The staff’s findings about the tenuous relationship between al-Qaeda and Iraq were contained in a single paragraph, found at the bottom of page five of the sixteen-page staff report entitled “Overview of the Enemy” that was made public at the June hearing. The paragraph read:
Bin Ladin also explored possible cooperation with Iraq during his time in Sudan, despite his opposition to Hussein’s secular regime. Bin Ladin had in fact at one time sponsored anti-Saddam Islamists in Iraqi Kurdistan. The Sudanese, to protect their own ties with Iraq, reportedly persuaded Bin Ladin to cease this support and arranged for contacts between Iraq and al Qaeda. A senior Iraqi intelligence officer reportedly made three visits to Sudan, finally meeting Bin Ladin in 1994. Bin Ladin is said to have requested space to establish training camps, as well as assistance in procuring weapons, but Iraq apparently never responded. There have been reports that contacts between Iraq and al Qaeda also occurred after Bin Ladin had returned to Afghanistan, but they do not appear to have resulted in a collaborative relationship. Two senior Bin Ladin associates have adamantly denied that any ties existed between al Qaeda and Iraq. We have no credible evidence that Iraq and al-Qaeda cooperated on attacks against the United States.
Within minutes of the release of the report, the Associated Press and Reuters carried their first bulletins, setting the tone for what would become a nightmarish day of news coverage for the White House. An early story by the normally sober AP began with a stark first sentence: “Bluntly contradicting the Bush administration, the commission investigating the September 11 attacks reported Wednesday there was ‘no credible evidence’ that Saddam Hussein had ties with al-Qaida.’ ” The revised story later in the day was even worse for the White House. “Already in question, President Bush’s justification for war in Iraq has suffered another major setback,” it began. “An independent commission threw cold water Wednesday on the administration’s insistent claims of a link between Saddam Hussein and al-Qaida.”
Senator John Kerry of Massachusetts, Bush’s Democratic opponent in the November elections, saw the opening that the commission had given him. He quickly released a statement to reporters: “The president owes the American people a fundamental explanation about why he rushed to war for a purpose that it now turns out is not supported by the facts.”

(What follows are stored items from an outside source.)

Cs3KBr4 (Pm-3m)

Cs3KBr4 was derived from KBr (Fm-3m) by replacing 75% of the K by Cs in an ordered pattern.

We optimised the atoms and lattice with plane-wave PBEsol in VASP, keeping the symmetry. We then ran LAK (VASP) on the result. For comparison we relaxed it with the machine-learned potential PET-OMAD-S.

Computing times, on virtual CPUs of a shared server
Method | k-points | One run
PBEsol (VASP) | 4×4×4 | 69 s on 1 CPU
LAK (VASP) | 4×4×4 | 4.2 min on 1 CPU
PET-OMAD-S | n/a | under 1 s on 1 CPU
One run is the wall time to compute the 8-atom cell from scratch, at fixed geometry with those k-points, plus any analysis of its bands, orbitals and charges, which differs between methods.

The formation energy's elemental references include the Br2 molecule.

data_Cs3KBr4
_symmetry_space_group_name_H-M 'Pm-3m'
_symmetry_Int_Tables_number 221
_cell_length_a 7.085
_cell_length_b 7.085
_cell_length_c 7.085
_cell_angle_alpha 90
_cell_angle_beta 90
_cell_angle_gamma 90
loop_
_atom_site_label
_atom_site_fract_x
_atom_site_fract_y
_atom_site_fract_z
Cs1 0 0 0.5
K1 0.5 0.5 0.5
Br1 0 0.5 0.5
Br2 0 0 0

Band gap (eV): PBEsol gives 4.16, LAK gives 4.65
Formation energy (eV/atom): PBEsol gives −1.868, PET-OMAD-S gives −1.859
Volume per atom (Å³): PBEsol gives 44.45, PET-OMAD-S gives 44.24
Bulk modulus (GPa): PBEsol gives 13, PET-OMAD-S gives 13
Harmonic-mean electron mass (m_e): PBEsol gives 0.383
Mean electronic permittivity: PBEsol gives 2.63

In PBEsol the gap is direct in this ordered cell; the valence edge is mainly Br p; the conduction edge is mainly Br s, Cs s and K s. PBE in the program GPAW disagrees on the volume per atom, giving 47.87 Å³.

At 0 K, PBEsol finds a vibration that is very soft or unstable, though PBE in the program GPAW finds no imaginary vibration at the zone centre. Its PBEsol energy of mixing from KBr and CsBr in the Fm-3m structure is +21 meV/atom.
Trigonal Ta3MoO6 from first principles

This crystal was built from Nb3MoO6 (R3; itself made from V3MoO6 by substitution) by replacing Nb by Ta.

Method
We optimised the atoms and lattice with plane-wave PBEsol in VASP, keeping the symmetry. For comparison we relaxed it with the machine-learned potential PET-OMat-S.

Computing times, on virtual CPUs of a shared server
Method | k-points | One run
PBEsol (VASP) | 8×8×8 | 1.7 min on 4 CPUs
r2SCAN+rVV10 (VASP) | 8×8×8 | 9.2 min on 4 CPUs
PET-OMat-S | n/a | under 1 s on 1 CPU
One run is the wall time to compute the 10-atom cell from scratch, at fixed geometry with those k-points, plus any analysis of its bands, orbitals and charges, which differs between methods.

A machine-learned potential finds that this structure, once disturbed, distorts and gains at least 8 meV per atom. The density of states is a broadened average over interpolated bands, and can be 20% or more from the value at the Fermi level itself.

Properties
Property | Method and value
Formation energy (eV/atom) | PBEsol gives −2.117
Volume per atom (Å³) | PBEsol gives 11.14, PET-OMat-S gives 11.66
Bulk modulus (GPa) | PET-OMat-S gives 221
Density of states at E_F (states/eV per atom) | PBEsol gives 0.53

It has no band gap in PBEsol, and the states at the Fermi level are mainly Ta d and Mo d.

Stability
At 0 K, PET-OMat-S finds no imaginary vibration in a supercell of 80 atoms.

Structure
The crystal is trigonal (R3). Its primitive cell in JSON:
{"lattice_angstrom": [[2.4127, 1.393, 5.5241], [-2.4127, 1.393, 5.5241], [0.0, -2.786, 5.5241]], "species": ["O", "O", "O", "O", "O", "O", "Ta", "Ta", "Ta", "Mo"], "fractional": [[0.2483, 0.9231, 0.5817], [0.5817, 0.2483, 0.9231], [0.9231, 0.5817, 0.2483], [0.4217, 0.7499, 0.0749], [0.0749, 0.4217, 0.7499], [0.7499, 0.0749, 0.4217], [0.6626, 0.6626, 0.6626], [0.837, 0.837, 0.837], [0.3368, 0.3368, 0.3368], [0.1639, 0.1639, 0.1639]]}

AT THE WHITE HOUSE, no one was reading the news coverage more closely, or with greater fury, than Dick Cheney. He seemed instantly to grasp the political danger posed by the commission’s findings on Iraq and how they were being conveyed to the public. He was incensed by the banner front-page headlines the next morning in The Washington Post (AL QAEDA–HUSSEIN LINK IS DISMISSED) and The New York Times (PANEL FINDS NO QAEDA-IRAQ TIE). Cheney had a special loathing for the Times, in part because its editorial board, unlike the Post’s, had so fiercely opposed the Iraq invasion and the conduct of the American occupiers.
Reminded of why he had tried to block creation of the 9/11 com-mission in the first place, Cheney decided to go public with a counter-attack. The attack would be targeted not at the commission, at least not directly, but at the reporters and headline writers who had dared to accurately describe the commission’s findings. He singled out the Times in an interview the next day on the financial cable news network CNBC.
The veteran political reporter and CNBC anchor Gloria Borger had known the vice president for decades and could see that the normally imperturbable Cheney was visibly upset: “Mr. Vice President, I don’t think I’ve ever seen you, in all the years I’ve interviewed you, as exercised about something as you seem today.”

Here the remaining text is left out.